## ABOUT THIS TASK
In the entries below, which lines run from the one containing "Crystal record: KNbV2O8 (R-3)" to the one containing "A total includes"? Copy exactly those lines, ends included, and no others.

PROVIDED DATA Start Marker

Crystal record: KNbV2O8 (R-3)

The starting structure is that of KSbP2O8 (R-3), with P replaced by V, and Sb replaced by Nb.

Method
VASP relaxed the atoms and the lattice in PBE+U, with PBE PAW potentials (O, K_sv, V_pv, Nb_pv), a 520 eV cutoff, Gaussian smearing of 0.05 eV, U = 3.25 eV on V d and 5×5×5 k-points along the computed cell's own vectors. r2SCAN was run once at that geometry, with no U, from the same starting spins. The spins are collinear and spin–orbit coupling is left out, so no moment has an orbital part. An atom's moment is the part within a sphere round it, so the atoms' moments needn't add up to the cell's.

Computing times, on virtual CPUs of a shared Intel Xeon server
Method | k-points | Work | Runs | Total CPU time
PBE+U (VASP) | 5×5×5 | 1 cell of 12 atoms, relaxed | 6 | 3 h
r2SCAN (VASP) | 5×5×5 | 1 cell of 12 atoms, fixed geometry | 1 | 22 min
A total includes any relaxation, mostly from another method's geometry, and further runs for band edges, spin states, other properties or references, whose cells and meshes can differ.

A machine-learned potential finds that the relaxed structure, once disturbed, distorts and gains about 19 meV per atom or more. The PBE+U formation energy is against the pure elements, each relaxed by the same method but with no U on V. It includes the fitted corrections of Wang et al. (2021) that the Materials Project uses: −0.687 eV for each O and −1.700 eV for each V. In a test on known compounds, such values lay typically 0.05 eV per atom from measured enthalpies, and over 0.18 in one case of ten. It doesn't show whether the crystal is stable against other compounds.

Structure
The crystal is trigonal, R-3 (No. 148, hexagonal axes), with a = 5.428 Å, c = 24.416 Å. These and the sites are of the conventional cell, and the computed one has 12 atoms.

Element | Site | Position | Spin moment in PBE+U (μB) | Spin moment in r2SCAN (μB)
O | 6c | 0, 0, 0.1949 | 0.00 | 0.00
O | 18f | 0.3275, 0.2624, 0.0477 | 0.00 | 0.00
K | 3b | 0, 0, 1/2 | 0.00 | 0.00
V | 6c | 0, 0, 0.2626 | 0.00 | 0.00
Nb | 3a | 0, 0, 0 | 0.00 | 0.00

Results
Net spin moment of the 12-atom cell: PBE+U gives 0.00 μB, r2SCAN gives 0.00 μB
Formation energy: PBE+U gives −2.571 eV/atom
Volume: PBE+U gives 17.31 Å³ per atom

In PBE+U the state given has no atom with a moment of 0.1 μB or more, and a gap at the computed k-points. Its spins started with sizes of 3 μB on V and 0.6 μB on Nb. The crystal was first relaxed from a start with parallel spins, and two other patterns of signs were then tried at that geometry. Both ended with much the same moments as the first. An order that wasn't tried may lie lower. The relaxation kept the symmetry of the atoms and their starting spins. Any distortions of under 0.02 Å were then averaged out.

PROVIDED DATA End Marker
PROVIDED DATA Start Marker

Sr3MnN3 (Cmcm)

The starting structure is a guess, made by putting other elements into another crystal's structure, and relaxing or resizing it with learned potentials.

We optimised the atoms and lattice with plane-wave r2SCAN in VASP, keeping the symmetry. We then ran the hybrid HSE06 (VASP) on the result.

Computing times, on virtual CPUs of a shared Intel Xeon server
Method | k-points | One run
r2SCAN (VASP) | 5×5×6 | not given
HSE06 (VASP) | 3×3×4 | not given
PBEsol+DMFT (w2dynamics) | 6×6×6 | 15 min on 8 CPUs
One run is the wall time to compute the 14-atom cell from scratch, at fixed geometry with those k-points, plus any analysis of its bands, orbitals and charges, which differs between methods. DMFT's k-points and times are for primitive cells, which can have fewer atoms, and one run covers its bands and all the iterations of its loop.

PROVIDED DATA End Marker

## SOLUTION FOR THIS TASK
Crystal record: KNbV2O8 (R-3)

The starting structure is that of KSbP2O8 (R-3), with P replaced by V, and Sb replaced by Nb.

Method
VASP relaxed the atoms and the lattice in PBE+U, with PBE PAW potentials (O, K_sv, V_pv, Nb_pv), a 520 eV cutoff, Gaussian smearing of 0.05 eV, U = 3.25 eV on V d and 5×5×5 k-points along the computed cell's own vectors. r2SCAN was run once at that geometry, with no U, from the same starting spins. The spins are collinear and spin–orbit coupling is left out, so no moment has an orbital part. An atom's moment is the part within a sphere round it, so the atoms' moments needn't add up to the cell's.

Computing times, on virtual CPUs of a shared Intel Xeon server
Method | k-points | Work | Runs | Total CPU time
PBE+U (VASP) | 5×5×5 | 1 cell of 12 atoms, relaxed | 6 | 3 h
r2SCAN (VASP) | 5×5×5 | 1 cell of 12 atoms, fixed geometry | 1 | 22 min
A total includes any relaxation, mostly from another method's geometry, and further runs for band edges, spin states, other properties or references, whose cells and meshes can differ.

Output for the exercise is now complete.